Translated from the French by Christopher Hampton

With a big screen adaptation forthcoming later in 2020/early 2021 I thought I’d revisit French novelist and playwright, Florian Zeller’s incredible play Le Père, (or in English, The Father). Zeller makes bold, creative decisions with this play which explores the Dementia experience of an older Frenchman named André. André becomes the lens through which we see the world. The characters, dialogue, time frame and set of the play are all deliberately ambiguous as Zeller attempts to capture the confusion of André’s experience on stage.
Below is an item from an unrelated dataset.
1.82, 7.414], [-6.291, 1.806, 7.41], [-4.727, 2.735, 7.946], [-7.854, 2.735, 7.952], [-1.572, 2.744, 7.945], [-0.004, 5.438, 7.944], [-3.141, 5.437, 7.943], [-6.292, 5.434, 7.976], [-4.753, 2.747, 9.856], [-7.828, 2.745, 9.867], [-0.02, 5.428, 9.848], [-3.128, 5.427, 9.846], [-6.295, 5.414, 9.891], [-1.573, 2.818, 9.865], [-6.287, 1.778, 10.508], [-3.204, 1.823, 10.463], [-9.381, 1.824, 10.473], [-4.736, 4.55, 10.668], [-7.851, 4.548, 10.678], [-1.573, 4.61, 10.949], [-1.588, 1.973, 12.304], [-8.573, 0.661, 12.82], [-4.061, 0.672, 12.806], [-3.962, 3.387, 12.861], [-8.657, 3.383, 12.871], [-6.313, 4.7, 13.474], [-6.317, 2.011, 13.747], [-1.596, 0.616, 14.517], [-1.593, 3.369, 14.545], [-3.954, 4.721, 15.251], [-8.67, 4.723, 15.275], [-3.961, 1.995, 15.304], [-8.666, 1.997, 15.322], [-6.312, 3.356, 16.115], [-6.314, 0.644, 16.103], [-1.599, 2.0, 16.894], [-1.591, 4.732, 16.983], [-8.666, 0.641, 17.751], [-8.672, 3.364, 17.752], [-3.962, 0.629, 17.732], [-3.954, 3.362, 17.725], [-6.313, 2.0, 18.526], [-6.324, 4.726, 18.565], [-1.587, 3.376, 19.386], [-1.589, 0.631, 19.377], [-3.947, 4.705, 20.155], [-8.675, 2.006, 20.234], [-3.933, 1.986, 20.146], [-8.679, 4.732, 20.192], [-6.32, 0.638, 20.995], [-6.305, 3.375, 20.989]]}, "structure_relaxed_in_r2scan": {"lattice_angstrom": [[0.0, 5.448, 0.0], [-9.436, 0.0, 0.0], [-3.527, -0.992, 37.44]], "species": ["Pd", "Hf", "Pd", "Pd", "Pd", "Pd", "Pd", "Hf", "Pd", "Pd", "Hf", "Pd", "Pd", "Hf", "N", "N", "N", "N", "N", "N", "Ga", "Ga", "Ga", "Ga", "Ga", "Ga", "N", "N", "N", "N", "N", "N", "Al", "Al", "Al", "Al", "Al", "Al", "N", "N", "N", "N", "N", "N", "Ga", "Ga", "Ga", "Ga", "Ga", "Ga", "N", "N", "N", "N", "N", "N", "Al", "Al", "Al", "Al", "Al", "Al", "N", "N", "N", "N", "N", "N", "Ga", "Ga", "Ga", "Ga", "Ga", "Ga", "N", "N", "N", "N", "N", "N", "Al", "Al", "Al", "Al", "Al", "Al", "N", "N", "N", "N", "N", "N", "Ga", "Ga", "Ga", "Ga", "Ga", "Ga", "N", "N", "N", "N", "N", "N", "Al", "Al", "Al", "Al", "Al", "Al", "N", "N", "N", "N", "N", "N", "Ga", "Ga", "Ga", "Ga", "Ga", "Hf", "Pd", "Pd", "Pd", "Pd", "Pd", "Pd", "Hf", "Pd", "Pd", "Hf", "Hf", "Pd", "Pd", "Pd", "Pd", "Hf", "Pd", "Pd", "Pd", "Pd", "Pd", "Pd", "Hf", "Pd", "Pd", "Pd", "Hf", "Hf", "Pd", "Pd", "Pd"], "cartesian_positions_angstrom": [[-7.476, 2.985, -15.676], [-7.493, 0.267, -15.582], [-0.423, 1.627, -14.928], [-0.425, 4.325, -14.898], [-5.132, 1.6, -14.828], [-5.111, 4.368, -14.808], [-2.709, 0.259, -14.081], [-2.849, 2.978, -13.993], [-7.49, 4.332, -13.262], [-7.531, 1.66, -13.212], [-0.244, 0.236, -12.539], [-5.034, 2.961, -12.485], [-0.754, 2.936, -12.5], [-4.799, 0.23, -12.163], [-3.301, 5.49, -10.59], [-6.206, 5.481, -10.556], [-0.056, 0.07, -10.506], [-7.862, 2.75, -10.524], [-1.562, 2.776, -10.489], [-4.73, 2.754, -10.39], [-7.842, 4.56, -9.976], [-1.677, 4.584, -9.914], [-3.13, 1.857, -9.897], [-6.337, 1.858, -9.859], [-9.417, 1.916, -9.835], [-4.739, 4.509, -9.678], [-7.869, 4.582, -7.942], [-1.605, 4.584, -7.924], [-3.147, 1.84, -7.896], [-6.302, 1.837, -7.87], [-0.009, 1.854, -7.872], [-4.731, 4.567, -7.788], [-0.009, 5.477, -7.358], [-7.87, 2.767, -7.337], [-1.584, 2.761, -7.335], [-4.725, 2.721, -7.297], [-6.328, 0.034, -7.298], [-3.142, 0.043, -7.293], [-6.306, 5.465, -5.406], [-7.869, 2.749, -5.429], [-3.147, 5.469, -5.404], [-4.722, 2.733, -5.405], [-0.008, 0.014, -5.443], [-1.58, 2.748, -5.429], [-7.878, 4.556, -4.762], [-9.441, 1.831, -4.779], [-4.726, 4.556, -4.764], [-6.303, 1.834, -4.761], [-1.572, 4.557, -4.764], [-3.144, 1.836, -4.757], [-7.864, 4.54, -2.798], [-9.436, 1.816, -2.798], [-4.718, 4.54, -2.798], [-6.291, 1.816, -2.798], [-1.573, 4.54, -2.798], [-3.145, 1.816, -2.798], [-6.291, 5.448, -2.226], [-7.864, 2.724, -2.226], [-3.145, 5.448, -2.226], [-4.718, 2.724, -2.226], [0.0, 0.0, -2.226], [-1.573, 2.724, -2.226], [-6.291, 5.448, -0.334], [-7.864, 2.724, -0.334], [-3.145, 5.448, -0.334], [-4.718, 2.724, -0.334], [0.0, 0.0, -0.334], [-1.573, 2.724, -0.334], [-7.864, 4.54, 0.334], [-9.436, 1.816, 0.334], [-4.718, 4.54, 0.334], [-6.291, 1.816, 0.334], [-1.573, 4.54, 0.334], [-3.145, 1.816, 0.334], [-7.864, 4.54, 2.3], [-9.436, 1.816, 2.3], [-4.718, 4.54, 2.3], [-6.291, 1.816, 2.3], [-1.573, 4.54, 2.3], [-3.145, 1.816, 2.3], [-6.291, 5.448, 2.872], [-7.864, 2.724, 2.872], [-3.145, 5.448, 2.872], [-4.718, 2.724, 2.872], [0.0, 0.0, 2.872], [-1.573, 2.724, 2.872], [-6.292, 5.449, 4.763], [-7.864, 2.723, 4.77], [-3.148, 5.451, 4.767], [-4.719, 2.723, 4.77], [0.002, 0.003, 4.768], [-1.573, 2.721, 4.767], [-7.86, 4.541, 5.427], [-9.436, 1.818, 5.433], [-4.723, 4.542, 5.426], [-6.292, 1.812, 5.434], [-1.573, 4.54, 5.417], [-3.146, 1.818, 5.432], [-7.86, 4.542, 7.386], [-4.724, 4.543, 7.384], [-1.573, 4.538, 7.372], [-0.0, 1.821, 7.406], [-3.146, 1.821, 7.404], [-6.292, 1.809, 7.396], [-4.73, 2.735, 7.963], [-7.853, 2.735, 7.968], [-1.573, 2.735, 7.966], [0.001, 5.438, 7.95], [-3.148, 5.438, 7.947], [-6.293, 5.44, 7.996], [-4.755, 2.749, 9.855], [-7.828, 2.748, 9.863], [-0.012, 5.431, 9.834], [-3.136, 5.431, 9.831], [-6.294, 5.429, 9.893], [-1.573, 2.812, 9.882], [-6.288, 1.793, 10.591], [-3.229, 1.822, 10.504], [-9.357, 1.822, 10.511], [-4.754, 4.551, 10.713], [-7.832, 4.551, 10.722], [-1.575, 4.641, 10.899], [-1.581, 1.995, 12.273], [-8.581, 0.623, 12.793], [-4.03, 0.626, 12.78], [-3.966, 3.364, 12.839], [-8.64, 3.364, 12.849], [-6.304, 4.691, 13.436], [-6.305, 1.984, 13.647], [-1.586, 0.602, 14.452], [-1.586, 3.359, 14.513], [-3.937, 4.71, 15.195], [-8.671, 4.71, 15.214], [-3.954, 1.978, 15.26], [-8.657, 1.979, 15.277], [-6.306, 3.332, 16.064], [-6.306, 0.63, 16.059], [-1.585, 1.985, 16.857], [-1.582, 4.724, 16.928], [-8.655, 0.622, 17.704], [-8.658, 3.35, 17.699], [-3.954, 0.619, 17.678], [-3.95, 3.351, 17.672], [-6.304, 1.985, 18.474], [-6.311, 4.708, 18.532], [-1.583, 3.369, 19.303], [-1.583, 0.606, 19.312], [-3.941, 4.703, 20.103], [-8.661, 1.987, 20.186], [-3.931, 1.984, 20.115], [-8.677, 4.706, 20.146], [-6.311, 0.61, 20.953], [-6.304, 3.36, 20.957]]}}, {"contact_face": "(0001)", "contact_strains_percent": [-3.1, -3.1], "area_angstrom2": 25.7, "formula": "Al12Ga15Hf7N27Pd21", "electron_barrier_eV": 2.13, "hole_barrier_eV": 2.06, "interface_energy_J_per_m2": 1.64, "rough_electron_barrier_at_the_opposite_face_eV": 1.37, "k_mesh": [6, 6, 1], "largest_force_eV_per_angstrom": 0.02, "relaxation_settled": true, "thickest_mixed_layer_angstrom": 0.0, "contact_atoms": 28, "contact_atoms_over_3.6_angstrom_from_the_semiconductors": 20, "structure_from_the_learned_potential": {"lattice_angstrom": [[0.0, 5.448, 0.0], [-4.718, -2.724, 0.0], [-1.576, -0.898, 39.849]], "species": ["Hf", "Pd", "Pd", "Pd", "Pd", "Pd", "Pd", "Hf", "N", "N", "N", "Ga", "Ga", "Ga", "N", "N", "N", "Al", "Al", "Al", "N", "N", "N", "Ga", "Ga", "Ga", "N", "N", "N", "Al", "Al", "Al", "N", "N", "N", "Ga", "Ga", "Ga", "N", "N", "N", "Al", "Al", "Al", "N", "N", "N", "Ga", "Ga", "Ga", "Al", "N", "N", "N", "Al", "Al", "N", "N", "Ga", "Ga", "Ga", "N", "Hf", "Pd", "Pd", "Pd", "Pd", "Pd", "Pd", "Hf", "Hf", "Pd", "Pd", "Pd", "Pd", "Pd", "Pd", "Hf", "Hf", "Pd", "Pd", "Pd"], "cartesian_positions_angstrom": [[-3.149, 3.626, -15.144], [-0.755, 2.256, -15.054], [-3.158, 0.936, -15.052], [-0.812, 4.961, -15.05], [-2.298, 2.3, -12.816], [-0.003, 0.838, -12.814], [-2.418, -0.417, -12.812], [-0.001, 3.633, -12.056], [-3.229, 0.045, -10.573], [0.001, 5.351, -10.571], [-1.491, 2.772, -10.57], [-3.065, 1.861, -9.844], [-0.001, 1.722, -9.844], [-1.652, -0.863, -9.842], [-3.132, 1.823, -7.909], [0.0, 1.8, -7.909], [-1.586, -0.901, -7.908], [-1.567, 2.727, -7.307], [-3.151, 0.003, -7.307], [0.0, 5.441, -7.307], [-3.149, 0.002, -5.435], [-0.001, -0.002, -5.435], [-1.571, 2.726, -5.435], [-4.719, -0.908, -4.75], [-1.575, 4.541, -4.75], [-3.145,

The play itself is set in what André takes to be his Parisian apartment, although it is also at times his daughter’s apartment. Zeller’s stage instructions convey the confused nature of this space.

“Simultaneously the same room and a different room. Some furniture has disappeared: as the scenes proceed, the set sheds certain element, until it becomes an empty, neutral space.”

Scenes repeat with slight variations, additions and subtractions to the dialogue. This makes it incredibly difficult to follow any linear time pattern through the play. The audience is catapulted into André’s world where time means very little anymore. The past is the present is the past and memories repeatedly come back to haunt him, whilst other details, like the death of his younger daughter, seem to be permanently misplaced. Most worryingly of all Zeller employs different actors to play André’s daughter and her partner so when he does not recognise Anne or Pierre, the audience understands his confusion because we do not recognise them either. These people might be speaking Anne and Pierre’s lines, but they no longer look anything like them.

The Father is a simple and yet hugely ambitious attempt at embodying the Dementia experience in a piece of art and allowing it to be accessible to the audience members as they watch the play. It incites a feeling of confusion, disorientation and frustration not unlike Dementia itself. However, it is also shot through with moments of heartfelt emotion and beautiful, poignant language such as the section towards the end of the play, when André, greatly diminished by his illness and the confusing experiences he’s been through, likens himself to an Autumnal tree.

“I feel as if… I feel as if I’m losing all my leaves, one after another.”

I’m so looking forward to seeing Florian Zeller’s own film adaptation of The Father later in the year and am confident that the all star cast including Anthony Hopkins, Olivia Colman and Rufus Sewell will do justice to this powerful play.

The Father was published by Faber and Faber in 2015.